§ **REQUIREMENT**
Each line of the records below that includes "anion" adds one to the count; state the final count by itself.

§ **MATERIAL PROVIDED**
Content starts

Simulation summary

| Compound | Symmetry | System | experiment | Method | Remark | Result |
|---|---|---|---|---|---|---|
| scandium magnesium oxide (Sc2MgO) | R-3m | - | - | r2SCAN+rVV10 | - | B0 83 GPa |
| Cu2BeGeSe4 | I-42m | - | - | r2SCAN+rVV10 | - | modulus of rigidity 35 GPa; modulus of elasticity in tension 90 GPa |
| Ga3SiCN3 | P3m1 | - | - | r²SCAN | - | B0 205 GPa |
| Re3Fe13 intermetallic | Amm2 | (131)-oriented surface | - | r²SCAN | - | specific surface energy 2.90 J/m² |
| ZnGa2SiAs4 | I-42m | - | - | r2SCAN+rVV10 | - | heat of formation -0.35 eV atom⁻¹ |
| L12 YAl3 | Pm-3m | - | - | r²SCAN | - | B0 82 GPa |
| lead titanium tin oxide (Pb8Ti7SnO24) | Pm-3m | - | - | HSE | - | bandgap calculated with spin–orbit coupling (SOC) 2.79 eV; D_calc 8.46 g cm⁻³; energy relative to competing phases 56 meV/atom |
| sodium calcium platinum germanide (NaCaPt2Ge) | C2 | (11-1)-oriented surface | - | r²SCAN | - | specific surface energy 0.90 J/m² |
| manganese germanide (Mn13Ge2) | P-1 | - | - | r²SCAN | - | modulus of rigidity 43 GPa; modulus of elasticity in tension 110 GPa |
| tungsten cobalt boride (W2Co21B6) | Fm-3m | - | - | r²SCAN | - | modulus of rigidity 118 GPa; modulus of elasticity in tension 305 GPa |
| Co7Si16As (110) surface | Fm-3m | no spin | - | r²SCAN | - | specific surface energy 1.58 J/m² |
| PbSb2O6-type calcium metaantimonate | P-31m | - | - | r²SCAN | - | hole polaron level above the VBM 1.97 eV; hole self-trapping energy 0.757 eV |
| La8ZrTi7Sb8O48 | P312 | (10-10) surface | - | r²SCAN | may be polar | specific surface energy 1.57 J/m² |
| magnesium vanadium oxide (MgV2O5) | Cmcm | - | - | r²SCAN | - | max. atomic moment 0.69 μ_B; spontaneous magnetization 0.00 T; energy by which FM order is favored over the best competing order -5 meV per magnetic atom |
| PSe | P21/c | - | - | r2SCAN+rVV10 | - | net spin moment 0.00 μB/atom |
| Ta2NiRh5 intermetallic | Pbam | - | - | r²SCAN | - | line resistivity at 8 nm linewidth and 300 K (square cross-section, r2SCAN) 32.3 micro-ohm cm |
| Ac3P2S | Immm | (103) surface | - | GGA-PBEsol | - | specific surface energy 0.66 J/m² |
| ThCr2Si2-type LaCo2Si2 | I4/mmm | - | volume = 16.27 Å³/atom (diffraction) | r²SCAN | - | volume 16.2 A^3/atom |
| BaCa2Br6 | P-31m | - | - | r2SCAN+rVV10 | - | heat of formation -2.35 eV atom⁻¹ |
| SrAg8In4 intermetallic | I4/mmm | (101)-oriented surface | - | r²SCAN | - | Ead (intact H2, r2SCAN) -0.10 eV |
| copper rhodium telluride (CuRh2Te4) | Fd-3m | (111)-oriented surface | - | r²SCAN | - | specific surface energy 0.68 J/m² |
| barium lanthanum titanium oxide (BaLa4Ti4O15) | P3c1 | - | - | r²SCAN | - | B0 152 GPa |
| Ti2SnO5 | P21/m | - | - | G0W0 with spin-orbit coupling | - | theoretical E_gap 3.28 eV |
| silver zinc indium telluride (AgZnInTe3) | I-42d | - | - | r2SCAN+rVV10 | - | B0 47 GPa |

Calculated properties

compound  symmetry  theory  result
Li₂YCu₂Si₂  R-3m, No. 166  DFT (r2SCAN)  smallest principal value of the phonon-limited resistivity tensor at 300 K 9.51 μΩ-cm; electrical resistivity anisotropy ratio (max/min) 7.54; electrical resistivity due to phonon scattering at 77 K, calculated with Ziman's formula and the r2SCAN functional 1.61 μΩ-cm; phonon-limited (1/ρ)(dρ/dT) at T = 300 K from r2SCAN 0.39 % per K; r2SCAN Drude scattering time τ at 300 K 18.8 fs; Drude plasma frequency calculated with r2SCAN 4.41 eV
Ba₃Ir₄Si₄  I-43m, No. 217  DFT-PBEsol  smallest principal value of the phonon-limited resistivity tensor at 300 K 80.90 μΩ-cm; electrical resistivity anisotropy ratio (max/min) 1.00; phonon-limited electrical resistivity at 77 K from the Ziman formula 14.01 μΩ-cm; temperature coefficient of resistivity (TCR) due to electron-phonon scattering at 300 K 0.36 % per K; Drude scattering time τ at 300 K 7.1 fs; plasma frequency (PBEsol) 2.91 eV
TiWRe2  Fm-3m  DFT-PBEsol  smallest principal value of the phonon-limited resistivity tensor at 300 K 9.74 μΩ-cm; electrical resistivity anisotropy ratio (max/min) 1.00; phonon-limited electrical resistivity at 77 K from the Ziman formula 1.19 μΩ-cm; temperature coefficient of resistivity (TCR) due to electron-phonon scattering at 300 K 0.38 % per K; Drude scattering time τ at 300 K 27.6 fs; plasma frequency (PBEsol) 4.27 eV
LiCoGe  P4/nmm  DFT-PBEsol  smallest principal value of the phonon-limited resistivity tensor at 300 K 15.37 μΩ-cm; electrical resistivity anisotropy ratio (max/min) 3.05; phonon-limited electrical resistivity at 77 K from the Ziman formula 2.86 μΩ-cm; temperature coefficient of resistivity (TCR) due to electron-phonon scattering at 300 K 0.37 % per K; Drude scattering time τ at 300 K 25.2 fs; plasma frequency (PBEsol) 3.13 eV
LaAuAl3  I4mm  DFT-PBEsol  smallest principal value of the phonon-limited resistivity tensor at 300 K 13.58 μΩ-cm; electrical resistivity anisotropy ratio (max/min) 1.23; phonon-limited electrical resistivity at 77 K from the Ziman formula 2.30 μΩ-cm; temperature coefficient of resistivity (TCR) due to electron-phonon scattering at 300 K 0.37 % per K; Drude scattering time τ at 300 K 20.6 fs; plasma frequency (PBEsol) 4.05 eV
NaGa₄  I4/mmm, No. 139  DFT (r2SCAN)  smallest principal value of the phonon-limited resistivity tensor at 300 K 10.38 μΩ-cm; electrical resistivity anisotropy ratio (max/min) 4.77; electrical resistivity due to phonon scattering at 77 K, calculated with Ziman's formula and the r2SCAN functional 2.68 μΩ-cm; phonon-limited (1/ρ)(dρ/dT) at T = 300 K from r2SCAN 0.35 % per K; r2SCAN Drude scattering time τ at 300 K 11.0 fs; Drude plasma frequency calculated with r2SCAN 5.61 eV
RbZn₂Sb₂  I4/mmm, No. 139  DFT-PBEsol  smallest principal value of the phonon-limited resistivity tensor at 300 K 25.05 μΩ-cm; electrical resistivity anisotropy ratio (max/min) 64.37; phonon-limited electrical resistivity at 77 K from the Ziman formula 8.67 μΩ-cm; temperature coefficient of resistivity (TCR) due to electron-phonon scattering at 300 K 0.34 % per K; Drude scattering time τ at 300 K 7.7 fs; plasma frequency (PBEsol) 4.13 eV
SrRh2B2  I4/mmm  DFT-PBEsol  smallest principal value of the phonon-limited resistivity tensor at 300 K 18.26 μΩ-cm; electrical resistivity anisotropy ratio (max/min) 2.42; phonon-limited electrical resistivity at 77 K from the Ziman formula 2.41 μΩ-cm; temperature coefficient of resistivity (TCR) due to electron-phonon scattering at 300 K 0.43 % per K; Drude scattering time τ at 300 K 34.8 fs; plasma frequency (PBEsol) 2.49 eV
thorium monotelluride (ThTe)  P-6m2, No. 187  DFT-PBEsol  smallest principal value of the phonon-limited resistivity tensor at 300 K 29.79 μΩ-cm; electrical resistivity anisotropy ratio (max/min) 3.60; phonon-limited electrical resistivity at 77 K from the Ziman formula 8.58 μΩ-cm; temperature coefficient of resistivity (TCR) due to electron-phonon scattering at 300 K 0.34 % per K; Drude scattering time τ at 300 K 19.0 fs; plasma frequency (PBEsol) 2.56 eV
TiTa₂B₄  Immm, No. 71  DFT-PBEsol  smallest principal value of the phonon-limited resistivity tensor at 300 K 7.54 μΩ-cm; electrical resistivity anisotropy ratio (max/min) 1.31; phonon-limited electrical resistivity at 77 K from the Ziman formula 0.65 μΩ-cm; temperature coefficient of resistivity (TCR) due to electron-phonon scattering at 300 K 0.48 % per K; Drude scattering time τ at 300 K 27.8 fs; plasma frequency (PBEsol) 4.48 eV
Ti2SnC  R3m  DFT-PBEsol  smallest principal value of the phonon-limited resistivity tensor at 300 K 9.00 μΩ-cm; electrical resistivity anisotropy ratio (max/min) 4.45; phonon-limited electrical resistivity at 77 K from the Ziman formula 1.22 μΩ-cm; temperature coefficient of resistivity (TCR) due to electron-phonon scattering at 300 K 0.42 % per K; Drude scattering time τ at 300 K 19.6 fs; plasma frequency (PBEsol) 4.54 eV
Lu₂IrH₂  I4/mmm, No. 139  DFT-PBEsol  smallest principal value of the phonon-limited resistivity tensor at 300 K 8.25 μΩ-cm; electrical resistivity anisotropy ratio (max/min) 1.27; phonon-limited electrical resistivity at 77 K from the Ziman formula 1.61 μΩ-cm; temperature coefficient of resistivity (TCR) due to electron-phonon scattering at 300 K 0.386 % per K; Drude scattering time τ at 300 K 29.3 fs; plasma frequency (PBEsol) 4.33 eV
With r²SCAN+rVV10, we obtain for B-substituted wurtzite AlN (4.17% cation-site substitution) ((0001) film at -3% biaxial strain, one quasi-random Al46B2N48 cell) (remark: not checked against measurements) an ε⊥(0) relative to c at fixed strain of 7.50 and a static k value along c at fixed strain of 8.89.
Calculations on Ca/Ti co-substituted wurtzite AlN with cation-site fractions of 16.7% Ca and 16.7% Ti (stress-free, one quasi-random Al32Ca8Ti8N48 cell) with r²SCAN yield an ε⊥(0) relative to c at fixed strain of 10.20 and a static k value along c at fixed strain of 12.95.
With r²SCAN+rVV10, we obtain for Zn,O-codoped wurtzite GaN with 2.08% of the cation sites occupied by Zn and 2.08% of the anion sites by O (stress-free, one quasi-random Ga47ZnN47O cell) (remark: not checked against measurements) an ε⊥(0) relative to c at fixed strain of 9.58 and a static k value along c at fixed strain of 10.58.
Calculations on wurtzite AlN with Mg on 4.17% of the cation sites and Hf on 4.17% of the cation sites (stress-free, one quasi-random Al44Mg2Hf2N48 cell) with r²SCAN yield an ε⊥(0) relative to c at fixed strain of 8.02 and a static k value along c at fixed strain of 9.78.
With r²SCAN+rVV10, we obtain for wurtzite AlN with Hf on 12.5% of the cation sites and compensating vacancies on 4.17% of the cation sites (stress-free, one quasi-random Al40Hf6N48 cell) an ε⊥(0) relative to c at fixed strain of 8.51 and a static k value along c at fixed strain of 12.90.
With PBEsol, we obtain for Zn/Hf co-substituted wurtzite Al0.67Sc0.33N with cation-site fractions of 4.17% Zn and 4.17% Hf (stress-free, one quasi-random Al28Sc16Hf2Zn2N48 cell) an ε⊥(0) relative to c at fixed strain of 10.31 and a static k value along c at fixed strain of 15.10.
With r²SCAN, we obtain for wurtzite ZnO with Li on 8.33% of the cation sites and compensating vacancies on 4.17% of the O sites (stress-free, one quasi-random Zn44Li4O46 cell) (remark: not checked against measurements) an ε⊥(0) relative to c at fixed strain of 8.36 and a static k value along c at fixed strain of 9.25.
With HSE06, we obtain for wurtzite Al0.67Sc0.33N with Be on 18.8% of the cation sites and compensating vacancies on 6.25% of the N sites (stress-free, one quasi-random Al23Sc16Be9N45 cell) an ε⊥(0) relative to c at fixed strain of 9.51 and a static k value along c at fixed strain of 15.53.
With PBEsol, we obtain for Y-substituted wurtzite AlN (16.7% cation-site substitution) ((0001) film at +1% biaxial strain, one quasi-random Al40Y8N48 cell) (remark: not checked against measurements) an ε⊥(0) relative to c at fixed strain of 9.82 and a static k value along c at fixed strain of 12.50.
Calculations on Y-substituted wurtzite AlN (4.17% cation-site substitution) (stress-free, one quasi-random Al46Y2N48 cell) with r²SCAN yield an ε⊥(0) relative to c at fixed strain of 8.14 and a static k value along c at fixed strain of 9.66.
Calculations on Be/Sn co-substituted wurtzite AlN with cation-site fractions of 16.7% Be and 16.7% Sn (stress-free, one quasi-random Al32Be8Sn8N48 cell) with r²SCAN yield an ε⊥(0) relative to c at fixed strain of 9.47 and a static k value along c at fixed strain of 11.11.
With LDA, we obtain for B-substituted wurtzite Al0.67Sc0.33N (2.08% cation-site substitution) (stress-free, one quasi-random Al31Sc16BN48 cell) an ε⊥(0) relative to c at fixed strain of 9.95 and a static k value along c at fixed strain of 14.60.
With LDA, we obtain for Gd-substituted wurtzite GaN (8.33% cation-site substitution) (stress-free, one quasi-random Ga44Gd4N48 cell) (remark: not checked against measurements) an ε⊥(0) relative to c at fixed strain of 10.41 and a static k value along c at fixed strain of 11.83.
Calculations on wurtzite AlN with Mg on 18.8% of the cation sites and compensating vacancies on 6.25% of the N sites (stress-free, one quasi-random Al39Mg9N45 cell) with LDA yield an ε⊥(0) relative to c at fixed strain of 8.43 and a static k value along c at fixed strain of 10.56.
Calculations on wurtzite Al0.75Sc0.25N with La on 16.7% of the cation sites ((0001) film at +1% biaxial strain, one quasi-random Al28Sc12La8N48 cell) with r²SCAN (remark: not checked against measurements) yield an ε⊥(0) relative to c at fixed strain of 12.95 and a static k value along c at fixed strain of 16.68.
With PBEsol, we obtain for Er-substituted wurtzite GaN (41.7% cation-site substitution) (stress-free, one quasi-random Ga28Er20N48 cell) (remark: not checked against measurements) an ε⊥(0) relative to c at fixed strain of 11.88 and a static k value along c at fixed strain of 14.75.
With PBEsol, we obtain for Be-substituted wurtzite Zn0.67Mg0.33O (16.7% cation-site substitution) (stress-free, one quasi-random Zn24Mg16Be8O48 cell) (remark: not checked against measurements) an ε⊥(0) relative to c at fixed strain of 8.05 and a static k value along c at fixed strain of 9.14.
With r²SCAN+rVV10, we obtain for Hf-substituted wurtzite Al0.75Sc0.25N (cation-site fraction 18.8%) with compensating cation vacancies (cation-site fraction 6.25%) (stress-free, one quasi-random Al24Sc12Hf9N48 cell) an ε⊥(0) relative to c at fixed strain of 10.42 and a static k value along c at fixed strain of 30.51.
With HSE06, we obtain for Ga-substituted wurtzite AlN (83.3% cation-site substitution) (stress-free, one quasi-random Ga40Al8N48 cell) an ε⊥(0) relative to c at fixed strain of 8.99 and a static k value along c at fixed strain of 10.04.
Calculations on Mg/Ge co-substituted wurtzite GaN with cation-site fractions of 4.17% Mg and 4.17% Ge (stress-free, one quasi-random Ga44Mg2Ge2N48 cell) with r²SCAN (remark: not checked against measurements) yield an ε⊥(0) relative to c at fixed strain of 9.60 and a static k value along c at fixed strain of 10.61.
With r²SCAN+rVV10, we obtain for La-substituted wurtzite Al0.67Sc0.33N (8.33% cation-site substitution) ((0001) film at +1% biaxial strain, one quasi-random Al28Sc16La4N48 cell) (remark: not checked against measurements) an ε⊥(0) relative to c at fixed strain of 11.36 and a static k value along c at fixed strain of 15.72.
Calculations on Gd-substituted wurtzite AlN (8.33% cation-site substitution) ((0001) film at -3% biaxial strain, one quasi-random Al44Gd4N48 cell) with LDA (remark: not checked against measurements) yield an ε⊥(0) relative to c at fixed strain of 8.63 and a static k value along c at fixed strain of 10.10.
Calculations on wurtzite Al0.67Sc0.33N with Ga on 16.7% of the cation sites (stress-free, one quasi-random Al24Sc16Ga8N48 cell) with LDA yield an ε⊥(0) relative to c at fixed strain of 10.09 and a static k value along c at fixed strain of 13.71.
Calculations on wurtzite-phase Al0.75Sc0.25N in which phosphorus occupies 8.33% of the anion positions (stress-free, one quasi-random Al36Sc12P4N44 cell) with r²SCAN+rVV10 yield an ε⊥(0) relative to c at fixed strain of 10.05 and a static k value along c at fixed strain of 14.06.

Content ends

§ **RESULT OF THE TASK**
2